[Selected extract]

A community lived through the pages

This Douglas Cornish essay celebrates the Chronicle's 75th anniversary by examining its role in the community

By Douglas Cornish

Many of the Chronicle’s early covers were sketches. This line drawing is by Alvin Heights resident and well-known Canadian war artist Tom Wood who was trying to capture “Manor Park in January”. Photo archives

Everything is local. Politics certainly is, as are newspapers. Yes, newspapers still do exist. The Globe and Mail, New York Times, National Post, Wall Street Journal, etc. are all good reads, but they’re not local–they’re out in the world. The Ottawa Citizen, Ottawa Sun, and Le Droit are local, but mainly cover Ottawa and the surrounding area; if a local neighbourhood is periodically mentioned, it’s usually a fire, a car theft, or such.

[/Selected extract]

# [Directions]
According to the essay on the Chronicle's 75th anniversary, which artist made the line drawing meant to capture "Manor Park in January"?

[Information given]

Calculated properties

[PBEsol] ordered Ga0.75Al0.25P (Amm2), -0.75% biaxial strain parallel to (001): static dielectric constant κ = 12.1
[PBE] layered LiCoO2 (R-3m), +1% biaxial strain parallel to (0001) (remark: doubtful): static dielectric constant κ = 18.1
[PBEsol] SrBi2O6 (P-31m), +1.5% uniaxial strain parallel to [0001]: static dielectric constant κ = 11.7
[PBE] rhombohedral BaTiO3, -2% uniaxial strain parallel to [0001]: static dielectric constant κ = 39.6 [experimental value: unstrained BaTiO3 (trigonal perovskite, R3m): static permittivity = 500 (173 to 203 K, approximate, below 100 MHz)]
[PBE] ordered Mg0.5Zn0.5O (P3m1), +1% biaxial strain parallel to (0001): static dielectric constant κ = 8.1
[PBE] cubic K2SiF6 (Fm-3m), -1.6% uniaxial strain parallel to [001]: static dielectric constant κ = 5.9
[PBE+D3(BJ)] ZrCl4 (P2/c): static dielectric constant κ = 6.1
[PBE] Si clathrate VIII, [001] axis strained by +3.6%, remaining dimensions unchanged: static dielectric constant κ = 12.3 [experimental value: unstrained Si (Fd-3m): static permittivity = 11.7 (300 K)]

[/Information given]

# [Answer space]
Tom Wood, an Alvin Heights resident and well-known Canadian war artist.